**Exercise**
Using the document section on amendments to Sections 8 and 23, please explain in one to three sentences what causes six months of Base Salary to become due under the restated Section 8(d), and when and in what form it is paid.

Amendment to Section 8(c)(i).  The last sentence of Section 8(c)(i) is hereby amended to add the phrase, “provided, however, that the initial payment shall include Base Salary amounts for all payroll periods from the date of termination through the date of such initial payment” to the end of the sentence.


5.

Amendment to Section 8(c)(ii).  Section 8(c)(ii) is hereby amended to add the phrase, “on the last day of each calendar quarter to which an applicable Minimum Bonus relates” to the end of such section.


6.

Amendment to Section 8(c)(vi).  Section 8(c)(vi) is hereby renamed Section 8(d) and amended and restated in its entirety as follows:


“(d)

Compensation Upon Death or Significant Disability. Subject to Section 23(c), upon death or Significant Disability, the Executive (or such payee as the Executive shall have designated on the signature page hereof) shall be entitled to six (6) months of the then current Base Salary and any Stock Options then held by the Executive, which are not yet exercisable, shall thereupon become exercisable in accordance with the terms of such Stock Option.  Payments of Base Salary pursuant to this Section 8(d) shall be made in one lump sum, payable on the thirtieth (30th) day following the date of the Executive’s termination of employment due to his death or Significant Disability.”

7.

Addition of Section 8(e).  Section 8(d) is hereby renamed Section 8(e).


8.

Amendment to Section 23.  Subsections (c) and (d) are hereby renumbered (d) and (e), respectively, subsections (a) and (b) of Section 23 are hereby amended and restated in their entirety, and a new subsection (c) is hereby added, as follows:


“23.

Change in Control.


(a)

Requirements for Additional Compensation.  Subject to Section 24(b), if a Change in Control occurs and the Executive’s employment is terminated for any reason, at any time thereafter by the Company without Cause pursuant to Section 7(d) above, or by the Executive during the period commencing on the date of such Change in Control and ending on the sixtieth (60th) day following the date of such Change in Control (the “Cessation Date”), the Company shall provide the Executive with the additional compensation and benefits described in this Section 23.

(b)

Lump Sum Payment.  The Company shall pay Executive an amount equal to the lesser of:

(i)

The amount of the then current Base Salary under this Agreement and bonus (defined by the amount of bonus the Executive most recently received), that would have been payable to the Executive if he had continued in employment until the end of the Term of Employment or Renewed Term of Employment, if any; or

(ii)

**Source information**
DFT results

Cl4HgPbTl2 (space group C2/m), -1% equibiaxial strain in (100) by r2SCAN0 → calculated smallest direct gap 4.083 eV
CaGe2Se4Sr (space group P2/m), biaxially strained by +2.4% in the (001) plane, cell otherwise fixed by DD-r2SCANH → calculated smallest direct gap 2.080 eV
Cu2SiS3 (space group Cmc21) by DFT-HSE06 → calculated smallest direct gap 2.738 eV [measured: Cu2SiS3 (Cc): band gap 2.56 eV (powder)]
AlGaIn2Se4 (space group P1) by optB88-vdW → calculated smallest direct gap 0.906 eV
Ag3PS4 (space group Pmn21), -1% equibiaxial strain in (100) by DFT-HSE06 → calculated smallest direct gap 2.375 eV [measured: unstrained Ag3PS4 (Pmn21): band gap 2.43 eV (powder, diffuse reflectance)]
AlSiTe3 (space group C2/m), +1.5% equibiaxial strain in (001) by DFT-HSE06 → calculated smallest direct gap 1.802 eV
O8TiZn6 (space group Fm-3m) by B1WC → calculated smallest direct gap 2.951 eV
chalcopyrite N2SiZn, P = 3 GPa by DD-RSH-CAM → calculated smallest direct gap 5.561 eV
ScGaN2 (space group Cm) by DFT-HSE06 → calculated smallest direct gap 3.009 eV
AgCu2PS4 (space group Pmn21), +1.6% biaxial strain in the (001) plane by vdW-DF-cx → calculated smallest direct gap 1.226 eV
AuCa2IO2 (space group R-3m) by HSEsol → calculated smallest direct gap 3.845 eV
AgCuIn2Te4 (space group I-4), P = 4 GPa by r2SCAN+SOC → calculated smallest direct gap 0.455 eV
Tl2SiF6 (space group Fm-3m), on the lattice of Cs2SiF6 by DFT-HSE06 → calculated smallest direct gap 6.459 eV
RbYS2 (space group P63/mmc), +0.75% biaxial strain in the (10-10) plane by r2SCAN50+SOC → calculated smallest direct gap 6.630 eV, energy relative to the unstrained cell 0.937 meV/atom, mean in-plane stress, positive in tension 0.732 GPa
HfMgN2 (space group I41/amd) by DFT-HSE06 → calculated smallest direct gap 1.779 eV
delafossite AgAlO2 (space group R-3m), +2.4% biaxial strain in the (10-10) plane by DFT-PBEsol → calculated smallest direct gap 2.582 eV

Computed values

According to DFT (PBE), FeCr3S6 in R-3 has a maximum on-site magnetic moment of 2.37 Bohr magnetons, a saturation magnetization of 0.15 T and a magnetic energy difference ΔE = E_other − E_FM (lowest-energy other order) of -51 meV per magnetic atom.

**Solution below**
Six months of the then current Base Salary become due upon the Executive's death or Significant Disability, subject to Section 23(c). The salary is paid in one lump sum on the thirtieth day following the date of the Executive's termination of employment due to his death or Significant Disability.